Ocean carriers’ tactic of shifting surplus capacity from east-west trades to north-south routes is nearing “saturation point,” according to Drewry Maritime Research.
The “endless” cascading of tonnage from the main haul trades to regional routes is now “seriously haemorrhaging” freight rates in north-south services, and the rate of decline in the second quarter suggests carriers are running out of options to soak up surplus capacity, the London-based consulting firm said.
All-in prices from Asia to Australia, West Africa, South Africa, India and both the east and west coasts of South America based on forwarder buy rates for spot cargo declined significantly during the second quarter. Rates from Asia to India and the west coast of South America rose in July, but Drewry said it “remains to be seen if the increases are sustainable, as there have been many false dawns in other trade lanes.”

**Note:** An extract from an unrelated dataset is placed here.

0.764], [-2.16, 4.319, 2.29], [2.16, 4.319, 2.29], [4.319, 4.319, 3.818], [0.0, 4.319, 3.818], [0.0, 2.16, 5.344], [0.0, 6.478, 5.344], [2.168, 6.497, 6.85], [-2.165, 6.456, 6.88], [2.134, 4.338, 8.346], [-2.128, 4.296, 8.418], [4.287, 4.312, 9.847], [0.043, 4.349, 9.974], [0.255, 2.103, 11.365], [-0.273, 6.561, 11.571], [-2.344, 5.951, 13.173], [-3.225, 3.279, 13.422], [2.839, 4.177, 13.518], [0.26, 4.999, 13.494], [-0.742, 2.451, 13.477], [-1.566, 4.235, 14.914], [0.27, 0.718, 14.969], [1.118, 3.274, 14.974], [-0.678, 6.742, 15.029], [1.945, 5.877, 15.035], [-0.641, 2.462, 16.519], [0.202, 5.012, 16.546], [-3.239, 3.297, 16.551], [2.835, 4.166, 16.567], [-2.382, 5.894, 16.575], [-1.512, 4.167, 18.094], [1.955, 5.882, 18.09], [1.082, 3.31, 18.101], [0.215, 0.711, 18.111], [-0.647, 6.755, 18.124], [0.224, 5.027, 19.682], [-0.651, 2.44, 19.672], [2.808, 4.162, 19.699], [-2.371, 5.895, 19.686], [-3.238, 3.298, 19.673], [-1.51, 4.165, 21.24], [1.937, 5.895, 21.267], [1.082, 3.291, 21.267], [0.215, 0.714, 21.255], [-0.637, 6.754, 21.279]]}}], "notes_on_the_results": {"notes": ["in cells 1, 2 and 3 the two interfaces together are rich in the semiconductor's anions, as the search could choose among a face's endings and add atoms; a real contact with fewer to draw on could have another barrier", "at electron barriers under 0.11 eV the Fermi level is inside r²SCAN's own conduction band, whose electrons may hold the barrier up", "the search could add or remove atoms at the chemical potentials given, as if from a reservoir, and the interface energy includes what that gained; had the two crystals been their only source, with pure elements left over, the same cells would give 1.43 J/m², or less if those elements reacted in turn"]}, "run_times": ["structure search with the learned potential PET-MAD, 3 runs (75 to 202 atoms): 294 to 1,396 s each on 16 vCPUs (AMD EPYC, Intel Xeon).", "r²SCAN relaxation in our DFT code, 2 runs (194 to 202 atoms): 169 to 363 s each on 60 vCPUs (AMD EPYC).", "r²SCAN single point in our DFT code (202 atoms): 1,622 s on 60 vCPUs (AMD EPYC).", "r²SCAN single point in our DFT code (194 atoms): 362 s on 60 vCPUs (AMD EPYC).", "r²SCAN relaxation in our DFT code (75 atoms): 85 s on 16 vCPUs (AMD EPYC).", "r²SCAN single point in our DFT code (75 atoms): 94 s on 16 vCPUs (AMD EPYC)."]}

The average all-in spot rate from Shanghai to Santos, Brazil, in July was down 51 percent from January, and was 19 percent and 32 percent lower on services to Durban, South Africa, and Melbourne, Australia, respectively.
“This adversarial situation helps to explain why ocean carriers appear to have returned to war with each other over market shares between Asia and Europe since August,” Drewry noted.
The “apparent” benefit of cascading is that average vessel utilization from Asia to the west coast of North America and Europe has usually remained above 85 percent since the second quarter, thus helping to support freight rates.
“It’s been a yo-yo ride nevertheless, but freight rates are still a lot higher than they were at the beginning of the year,” Drewry explained.
Fourteen new vessels averaging 12,713 20-foot-equivalent units were delivered into existing Asia-to-North Europe schedules in the second quarter, but the overall average capacity of all ships on the route increased by just 1.7 percent from the beginning of the year to 10,456 TEUs, as carriers cascaded surplus vessels to other routes.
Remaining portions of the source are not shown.